For three generations so much money was taken away by taxation that most people had neither the resources nor the wealth – nor indeed the inclination – to take on wider civil responsibilities. If the state took on the job, why should individuals bother, particularly since their help was often rejected? So they didn't.
We are now in the early stages of reversing all this. The growing numbers of the super-rich form a core of people who can, by deploying not just their wealth but also their knowledge and their contacts, start to make a difference to society. But of course this is not just a job for the fortunate 3,300 or indeed the much larger number of prosperous people who want to put something back. It is a job for everyone who has something to give. Individuals' money or their talent can be applied swiftly and flexibly. Nimble people can plug gaps where the lumbering public sector system fails. People with time and managerial experience can do wonders if given a chance to contribute.
We have the opportunity of shaping how this rebuilding of our society progresses. So far some of the less attractive aspects of the deployment of personal wealth have been more in evidence: the buying of honours, for example. But given time, we will I think see less self-aggrandising and more genuine efforts to help to create a more balanced society. For example, higher education has been squeezed and needs more private money. One friend recently gave a building to his old college, while another has just funded a chair for his university. They don't get much public acclaim for that, nor I think would particularly want it – they want to do the right thing, they happen to been successful in their careers and therefore they are able to help.

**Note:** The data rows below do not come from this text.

Calculations on ordered InSe₀.₇₅S₀.₂₅ [P2/m] with vdW-DF2 (remark: doubtful: it includes the strain energy of another functional's geometry) yield a formation enthalpy of -0.47 eV atom⁻¹.
Calculations on rubidium copper trichloride(100) [I4/mmm] (6.8-Å-thick slab) with HISS yield an ionization potential (IP) of 7.24 eV.
With WC, we obtain for W substituting for Re in LiBa2ReN4 [P21/m] (12.5% W) a total magnetic moment per cell of 0.999 μ_B and a highest spin moment of any atom of 0.531 μ_B.
With MS1, we obtain for a gold-on-tantalum substitution in trirutile VTa₂O₆ (1/8 substitution) (remark: not the ground state) a theoretical largest energy gap near the Fermi level of 0.292 eV and a theoretical ε(lowest unoccupied) − ε(highest occupied) of 0.292 eV.
With LDA, we obtain for the (100) surface plane of cesium tetrafluoroantimonate(III) [C2] (11.3-Å-thick slab) a surface energy per unit area of 0.21 J m⁻².
Calculations on a neutral hydrogen interstitial in Ta₂ZrMgO₈ [P2] (24 atoms per supercell) with AM05 yield a theoretical largest energy gap near the Fermi level of 3.990 eV and a theoretical ε(lowest unoccupied) − ε(highest occupied) of 0.000 eV.
With AM05, we obtain for Au substituting for Zn in Y4Ag3Zn [P4/mmm] (1 in 4) a N(E) within ~0.4 eV of EF of 0.881 states/eV per atom.
With PET-OMat-S (machine-learned potential), we obtain for a zirconium-on-vanadium substitution (next to 1 Rh and 13 V) in RhV₇ [I4/mmm] (1/28 substitution) a ΔE_sub of 1.29 eV.
With HSE06+D3, we obtain for a neutral fluorine vacancy in POF [P2₁] (36 atoms per supercell) a theoretical largest energy gap near the Fermi level of 2.854 eV, a theoretical ε(lowest unoccupied) − ε(highest occupied) of 2.854 eV, a total magnetic moment per cell of 1 μ_B and a highest spin moment of any atom of 0.374 μ_B.
Calculations on Ni substituting for Ti (14-fold site) in Ti [P6/mmm] (1 in 36) with r²SCAN yield a ΔE_sub of 0.57 eV.
Calculations on a tantalum-on-niobium substitution in Al₄RuNbTi₂ [Pmmm] (1/4 substitution) with SOGGA yield a N(E) within ~0.4 eV of EF of 0.648 states/eV per atom.
Calculations on the (001) surface of CoNiSi [Pnma] (14.0 Å film) with HISS yield a theoretical bandgap energy of 0.00 eV.
Calculations on a neutral selenium interstitial in AgYSeTe [Cmm2] (32 atoms per supercell) with r²SCAN yield a maximum atomic displacement in the host lattice of 1.534 Å.
With r²SCAN, we obtain for a neutral cadmium vacancy (next to 3 S and 1 Se) in ZnCd₅S₄Se₂ [Pmm2] (24-atom supercell, referenced to the pure elements) a defect formation enthalpy ΔHf of 4.32 eV.
With PBEsol, we obtain for CuBa₂O₃ [Immm] (remark: doubtful: a missing or small moment may come from starting with too little spin, or none) a N(E) within ~0.4 eV of EF of 0.124 states/eV per atom.
With PBEsol, we obtain for a chlorine-on-tellurium substitution in a sheet of Si₂Te (1/8 substitution) (remark: doubtful) an electron work function of 4.09 eV.
Calculations on TiCsSeS₂(100) [P1̄] (5.4-Å-thick slab) with HSEsol+SOC yield a theoretical Eg (direct) of 2.175 eV.
With PBEsol, we obtain for La₃Si₂CO₉F₃ [Amm2] (remark: doubtful) a directional harmonic mean hole mass ⟨1/mh*⟩⁻¹ of 7.762 m_0.
Calculations on Sb₈Te₃ [C2/m] with rev-vdW-DF2 yield an average volume per atom of 31.8 Å^3/atom.
Calculations on Ra2Na3AgSi2S8 [P2] with HSE12s yield a reflectance at 589 nm of 14.65 %, a 589 nm refractive index of 2.240, an optical extinction coefficient at a wavelength of 589 nm of 0.000, a 193 nm refractive index of 2.697 and an optical extinction coefficient at a wavelength of 193 nm of 1.539.
With r²SCAN, we obtain for the (100) surface of Ni8SnAs2 [P-1] (8.2 Å film) a surface energy per unit area of 1.40 J m⁻².
With PBEsol, we obtain for a neutral strontium vacancy in SnSrNa₂I₆ [R3] (40 atoms per supercell) a total magnetic moment per cell of 1.99 μ_B and a highest spin moment of any atom of 0.143 μ_B.
With TM, we obtain for the (001) surface of Ag3In [Pmmn] (15.3 Å film) a N(E) within ~0.2 eV of EF of 0.275 states/eV per atom.
With HSE06, we obtain for ZnMgSSe(101̄0) [P6₃mc] (10.4-Å-thick slab) an electron affinity of 3.40 eV.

First-principles data

rev-vdW-DF2 gives the dissociation of adsorbed WOCl$_{4}$ into adsorbed WCl$_{4}$ and O on W(110) (remark: this method puts whole depositions too far uphill) a ΔE$_{rxn}$ (species adsorbed separately) of -1.08 eV. r2SCAN+rVV10//rev-vdW-DF2 gives the reaction Ru(chd)* → Ru* + chd* on Ru(0001) precovered with 1.9 C6H6 per nm² (1.59 nm² cell, chd: 1,3-cyclohexadiene) (remark: this method puts whole depositions too far uphill) a ΔE$_{rxn}$ (species adsorbed separately) of 0.37 eV. r2SCAN+rVV10//rev-vdW-DF2 gives the reaction hfac* + HCOOH* → Hhfac* + HCOO* on Ir(111) (Hhfac: hexafluoroacetylacetone (enol), hfac: hexafluoroacetylacetonate) (remark: not checked against measurements) a ΔE$_{rxn}$ (species adsorbed separately) of -0.75 eV. optB88-vdW//rev-vdW-DF2 predicts that the surface step Mo(CH$_{2}$CHCH$_{2}$)* + H* → Mo* + CH$_{3}$CHCH$_{2}$* on the Mo(111) surface (remark: this method puts whole depositions too far uphill) has a ΔE$_{rxn}$ (species adsorbed separately) of 0.54 eV. RPBE//rev-vdW-DF2 gives the reaction cyclo[C(CF3)CHC(CF3)OSiO]* → SiOC(CF3)(CHC(CF3)(O))* on Rh(211) (remark: not checked against measurements) a ΔE$_{rxn}$ (species adsorbed separately) of 0.12 eV. HSE06-D3(BJ)//r2SCAN+rVV10 gives the reaction N-H* + N-SiH2Cl* → (N)2SiH2* + HCl (later ligand exchange; following N-H* + SiH2Cl2 → N-SiH2Cl* + HCl; the grafted Si is bonded to one NH of the surface) on beta-Si$_{3}$N$_{4}$ (0001) surface, 6.0 NH$_{2}$/nm² + 6.0 NH/nm² (surface supercell of 1.50 nm²) (remark: not checked against measurements; may be largely strain; other bonds change too) an E$_{rxn}$ to fully separated products of 1.93 eV, an energy of reaction to the adsorbed products (desorption not included) of 0.85 eV and a product desorption energy of 1.08 eV. r2SCAN+rVV10//rev-vdW-DF2 predicts that *Si$_{2}$H$_{6}$ → *SiH$_{3}$SiH$_{2}$ + *H on Mo$_{3}$Si(110) (Si-terminated) (remark: not checked against measurements; an adsorbate has partly split) has a ΔE$_{rxn}$ (species adsorbed separately) of -0.48 eV. r2SCAN+rVV10 gives the reaction C2H5O* + H* → EtOH at a full inhibitor layer of ethanol (bound by EtOH + OH* → C2H5O* + H2O; 3.4 per nm²) on amorphous SiO$_{2}$ with 4.1 OH per 100 Å² of surface (supercell area of 1.45 nm²) (remark: this method missed its lab check on layers' densities and losses; one patch of a glass that a learned potential made; the slab has a lower form) an E$_{rxn}$, separated final state of 2.22 eV. optB88-vdW//rev-vdW-DF2 predicts that the Langmuir–Hinshelwood step cyclo[CCHCH$_{2}$CHCHCHCHCH](a) + O(a) → cyclo[CCCH$_{2}$CHCHCHCHCH](a) + OH(a) over Cu(111) (remark: not checked against measurements) has a ΔE$_{rxn}$ (species adsorbed separately) of -0.27 eV. rev-vdW-DF2 on r2SCAN+rVV10 geometries gives the reaction Si-O + H2O → Si-OH + H-O of one molecule with one Si-O bond in MgSiO$_{3}$ (amorphous) (one representative 1.61 Å bond forming angles of 82°, 99° and 113° at O, with 4 O ligands on the attacked Si and 1 Si and 3 Mg on the leaving O) (remark: the same calculation in r2SCAN+rVV10 missed its lab check on reaction energies; a learned potential made the glass; other bonds change too; the search is unsure in glasses with a metal; the attacked bond doesn't fully break) a Δ$_{r}$E relative to the infinitely separated molecule and glass, negative if exoergic of 1.05 eV. r2SCAN+rVV10 predicts that the reaction O-H* + HfCl4 → O-HfCl3* + HCl at a full inhibitor layer of (dimethylamino)trimethylsilane (bound by SiMe3(NMe2) + H* → SiC3H9* + C2H7N; 2.5 per nm²), less one molecule per cell, on amorphous HfO$_{2}$ with 6.7 OH per 100 Å² of surface (supercell area of 1.19 nm²) (remark: not checked against measurements; one patch of a glass that a learned potential made; other bonds change too) has a ΔE, separated reactants → separated products of -0.70 eV. optB88-vdW//r2SCAN+rVV10 gives the reaction Ru(acac)2(CO)2 → C12H13O6Ru* + H* (by C-H scission; Ru(acac)2(CO)2 = bis(acetylacetonato)dicarbonylruthenium) on clean (001) surface of C54-type TiSi$_{2}$ (supercell area of 1.57 nm²) (remark: not checked against measurements; the slab has a lower form) an adsorbed-product state energy with respect to the isolated reactants of -2.70 eV. optB88-vdW//rev-vdW-DF2 predicts that SiClCH3(ads) → SiCH3(ads) + Cl(ads) on Si-terminated TaSi2(10-12) (remark: not checked against measurements) has a ΔE$_{rxn}$ (species adsorbed separately) of -0.56 eV. optB88-vdW//r2SCAN+rVV10 gives the reaction Ru(cymene)(chd) → Ru(cymene)* + chd (Ru(cymene)(chd) = (1,3-cyclohexadiene)(p-cymene)ruthenium) on H-passivated Si(100)-2×1 with each dimer atom bonded to one H (supercell area of 1.18 nm²) (remark: not checked against measurements) a ΔE, separated reactants → separated products of -0.01 eV. ωB97M-V//r2SCAN+rVV10 predicts that the reaction Cl* + H* → HCl(g) (recombinative desorption; both atoms leave one Ge atom) with both atoms from the first of two neighbouring top atoms that aren't dimerised (GeH-Cl and SnH-H) on otherwise H-terminated Ge(001)-(2×1) (surface supercell of 2.56 nm²) (remark: not checked against measurements) has an E$_{rxn}$ to fully separated products of 1.40 eV, an energy of reaction to the adsorbed products (desorption not included) of 1.25 eV and a product desorption energy of 0.15 eV. RPBE//rev-vdW-DF2 gives dissociation of adsorbed HCHO into CH$_{2}$* and O* on Al-terminated θ-CuAl$_{2}$(001) (remark: not checked against measurements) a ΔE$_{rxn}$ (species adsorbed separately) of -1.65 eV.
{"compound": "C22H32S4", "space_group": "P-1, #2", "method": "r2SCAN+rVV10", "volume [Å³/atom]": 8.7, "experiment": "volume = 9.39 Å³/atom (293 K, diffraction)"}
{"compound": "TlYMo2O8 (thallium yttrium molybdenum oxide)", "space_group": "P-3m1, #164", "method": "r2SCAN", "electrons per atom (filled shells, Mo 4d)": 3.4, "band centre from the valence band top (filled shells, Mo 4d) [eV]": -3.50, "electrons per atom (filled shells, O 2p)": 4.8, "band centre from the valence band top (filled shells, O 2p) [eV]": -1.78}
{"compound": "Mn2VSe4 (manganese vanadium selenide)", "space_group": "C2/m, #12", "method": "r2SCAN", "remark": "metallic, and in good metals electrons carry most of the heat", "bulk over shear modulus": 2.27, "longitudinal sound speed [km/s]": 4.41, "transverse sound speed [km/s]": 2.32, "mean sound speed [km/s]": 2.60, "Debye temperature [K]": 283, "minimum lattice thermal conductivity [W/(m K)]": 0.67}
{"compound": "Hf-Ti-Mo-Rh compound HfTiMoRh", "space_group": "P4mm, #99", "method": "r2SCAN", "shear modulus [GPa]": 57.8, "Young's modulus [GPa]": 157, "Poisson ratio": 0.36, "density [g/cm³]": 10.8, "hydrostatic bulk modulus [GPa]": 186, "universal anisotropy index": 0.84}
{"compound": "HfNbC", "space_group": "Pmn21", "method": "r2SCAN", "calculated band gap with spin-orbit coupling [eV]": 0.00}
{"compound": "SnTeO4", "space_group": "Pnc2, #30", "method": "r2SCAN", "mean Bader basin volume (Sn) [Å³]": 10.5, "mean Bader basin volume (Te) [Å³]": 14.6, "mean Bader basin volume (O) [Å³]": 13.7}
{"compound": "C5H8N6O", "space_group": "P-1, #2", "method": "r2SCAN+rVV10", "electron mass (at 5° from [11−1]) [m_e]": 2.3, "electron mass (at 27° from a) [m_e]": 3.9, "electron mass (at 13° from [011]) [m_e]": 4.2}
{"compound": "YGaSi (yttrium gallium silicide)", "space_group": "I41md, #109", "method": "r2SCAN", "shear modulus [GPa]": 57.3, "Young's modulus [GPa]": 143, "Poisson ratio": 0.25, "density [g/cm³]": 5.25, "hydrostatic bulk modulus [GPa]": 91.8, "universal anisotropy index": 0.33}
{"compound": "Mn-Cu-Al compound MnCu2Al3", "space_group": "P4/mmm, #123", "method": "r2SCAN", "elastic constant (C11) [GPa]": 200, "elastic constant (C12) [GPa]": 78.9, "elastic constant (C13) [GPa]": 114, "elastic constant (C33) [GPa]": 139, "elastic constant (C44) [GPa]": 111, "elastic constant (C66) [GPa]": 98.8}
{"compound": "Ga2BaGeSe6", "space_group": "P1, #1", "method": "GW (G0W0@r2SCAN)", "calculated least direct gap [eV]": 3.25, "quasiparticle weight at valence top": 0.77, "quasiparticle weight at conduction bottom": 0.79, "calculated band gap with spin-orbit coupling [eV]": 3.11, "calculated least direct gap with spin-orbit coupling [eV]": 3.18, "experiment": "Ga2BaGeSe6 (R3): band gap = 2.38 eV, band gap = 2.81 eV"}
{"compound": "La3PuO6 (lanthanum plutonium oxide)", "space_group": "R-3, #148", "method": "r2SCAN+U", "energy of formation [eV/atom]": -3.69}
{"compound": "Bi3ScS6", "space_group": "P21/m", "method": "r2SCAN+rVV10", "electron density of states mass [m_e]": 0.53, "effective density of conduction states at 300 K [per cm³]": 9.6e+18, "distance to the next conduction band [eV]": 0.46, "hole mass [m_e]": 1.2, "hole density of states mass [m_e]": 1.2, "effective density of valence states at 300 K [per cm³]": 3.3e+19}
{"compound": "Sc-Fe-Co compound ScFeCo", "space_group": "Imma, #74", "method": "r2SCAN", "energy of formation [eV/atom]": -0.27}
{"compound": "Tb-Ni-Al compound Tb3Ni6Al2", "space_group": "Im-3m, #229", "method": "r2SCAN", "absorption of a small sphere in water (400 to 700 nm) [μm²/μm³]": 18, "absorption of a small sphere in water (700 to 1350 nm) [μm²/μm³]": 4.4}
{"compound": "LaRbSiTe4", "space_group": "P21/m, #11", "method": "r2SCAN+rVV10 shifted to the HSE06 gap", "refractive index at long wavelengths": 2.60, "electronic permittivity": 6.76, "refractive index at 589 nm": 2.95, "birefringence at long wavelengths": 0.152, "birefringence at 589 nm": 0.375, "onset of direct absorption at 1 per μm [eV]": 2.08}
{"compound": "Ca-La-Au compound Ca2LaAu6", "space_group": "P6/mmm, #191", "method": "r2SCAN", "bulk modulus [GPa]": 71}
First-principles data

bare CoSi2(111), ending in a Si-Co-Si trilayer, C atom (bonded to 3 H and C; one of 2 alike) of intact adsorbed AlMe2(OiPr), coverage 0.91 per nm² | PBEsol ΔSCF on r²SCAN+rVV10 geometries (remark: not checked against measurements; at best metastable, as a reacted form is lower) | core-level C 1s binding-energy shift (relative to C bonded to 3 H and C in gaseous AlMe2(OiPr), after adding the adsorbate-free surface's work function): -0.46 eV
the reaction Ta(NH)Br5* → Ta(NH)Br4* + Br* on N-terminated ε-TaN(10-11) | r²SCAN+rVV10//rev-vdW-DF2 (remark: this method puts whole depositions too far uphill) | reaction energy with each species adsorbed separately: -3.06 eV
zinc-blende Si0.5Ge0.5 [F-43m], cadmium dopant on a silicon site (CdSi), an ordered alloy, net spin 1 μB at charge -1 and 0 μB at charge -2 | DD-r²SCAN (remark: such values missed their lab check) | classical (Franck-Condon) emission energy for radiative electron capture at charge -1: 0.42 eV | vertical photoionization energy for electron emission from charge state -2: 0.63 eV | photon energy of vertical emission on hole capture at charge -2, if radiative: 0.47 eV | vertical optical ionization energy, hole to the valence band, initial charge state -1: 0.68 eV
OH-terminated α-cristobalite SiO2(101) bearing 4.9 single Si–OH groups per square nanometer, C atom (in C10H23MoN3; bonded to 2 H and N) of the adsorbed product of the step O-Mo(NtBu)2(NMe2)* + O → O-Mo(NtBu)2(NMeCH2)* + OH (earlier: Mo(NtBu)2(NMe2)2 binds at O-H and loses NMe2 as HNMe2), coverage 0.61 per nm² | r²SCAN+rVV10 (remark: the product may have lower forms) | d_min(C–H): 1.08 angstrom | d_max(C–H): 1.09 angstrom | r(C-N): 1.29 angstrom | height above the topmost non-hydrogen atom of the adsorbate-free surface: 1.4 angstrom
CH4* on W(110) | rev-vdW-DF2 (remark: this method missed its lab check on binding energies) | ΔG_ads (harmonic approximation, 200 °C, 10 Pa): 0.66 eV | ΔG_ads (harmonic approximation, 300 °C, 10 Pa): 0.80 eV | ΔG_ads (harmonic approximation, 400 °C, 10 Pa): 0.95 eV
interstitial O in a non-crystalline In-Ga-Zn mixed oxide (In:Ga:Zn = 2:1:1 by moles of metal), at a site where it rests at charge 0 as a peroxide ion, with O bonded to In at 2.18 Å, Ga at 2.19 Å, In at 2.24 Å, and O bonded to In at 2.11 Å | HSE06 (relaxed in HSE06) (remark: a learned potential made the glass; not checked against measurements, and a related check on crystals missed; one site in one model) | E_CBM - E(0/-): 0.14 eV | E_CBM - E(-/2-): 1.52 eV | E(0/2-) - E_VBM: 1.59 eV | E(0/-) - E_VBM: 2.28 eV | E(-/2-) - E_VBM: 0.90 eV
tetragonal CuAl2 [I4/mcm], He_i diffusion | r²SCAN+rVV10 on rescaled r²SCAN geometries (remark: not checked against measurements) | migration energy for three-dimensional diffusion excluding zero-point energy: 1.16 eV | Em for 3D diffusion (incl. r2SCAN ZPE): 1.14 eV
gas-phase reaction Hf(NMe2)4 + H2S → Hf(NMe2)3(SH) + HNMe2 | CCSD(T)//PBE0-D3(BJ) (remark: not checked against measurements; the reactants first form a complex; the barrier from the reactants' complex may be much higher) | ΔH‡ (298 K), one step, relative to separated reactants: -2.2 kJ mol⁻¹
V_O filled by two H in amorphous In-Zn-O, In:Zn = 5:1 | HSE06 (remark: a learned potential made the glass; not checked against measurements; the RPA puts such levels lower in energy) | site-to-site variation (standard deviation) of the +2/0 defect level: 0.18 eV | standard deviation among sites of the charge-state transition level (+2/0), after any energetically downhill hop in either charge state: 0.18 eV
gas-phase reaction Ge(vinyl)Cl3 → GeHCl3 + C2H2 | PBE0-D3(BJ) | transition-state imaginary wavenumber (magnitude): 910 cm^-1 | length of the C-H bond being cleaved at the first-order saddle point: 1.601 angstrom | length of the Ge-C bond being cleaved at the first-order saddle point: 2.161 angstrom | forming Ge-H bond length in the transition state: 1.624 angstrom
SiHCl2 on Co/Si-terminated CoSi(100) at an initial Co adatom coverage of 20.5 × 10¹⁴ cm⁻², 1.17 nm² cell | rev-vdW-DF2 (remark: an adsorbed state may be short-lived) | d_min(Cl–Co), adsorbate Cl to surface Co: 2.44 angstrom | d_min(Si–Co), adsorbate Si to surface Co: 2.14 angstrom | d_min(H–Co), adsorbate H to surface Co: 1.67 angstrom | largest Cl-Si bond length inside the adsorbate: 2.18 angstrom | Si–H bond length in the adsorbate: 1.65 angstrom
ferroelectric o-phase (Pca21) HfO2 (001) layer between two grounded N-terminated ZrN (111) contacts, 8 cation planes thick, rock-salt ZrN strained to fit the film, abrupt single-domain model, polarization counted from cubic fluorite, planes counted from the interface that the polarization points away from | r²SCAN+rVV10 (remark: not checked against measurements; the electrode is strained by up to 6.9%; an electrode reconstructed) | g(EF) for cation layer 1: 6.9e-05 per eV per cation | g(EF) for cation layer 2: 4e-06 per eV per cation | g(EF) for cation layer 3: 2.6e-07 per eV per cation | g(EF) for cation layer 4: 2.2e-07 per eV per cation | g(EF) for cation layer 5: 2.3e-06 per eV per cation | g(EF) for cation layer 6: 2.8e-05 per eV per cation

This must be the way forward. There will of course be things that only governments can do. But we have become increasingly aware of the limits of government power and the unhappy outcome of well-meaning but badly-constructed state initiatives. There are huge gaps that need to be plugged and they will continue to exist, even assuming greater competence in government. So we have to find ways of involving ourselves, giving time as well as money. But money does matter. Thoughtful, successful and, yes, rich individuals can do things that governments can't.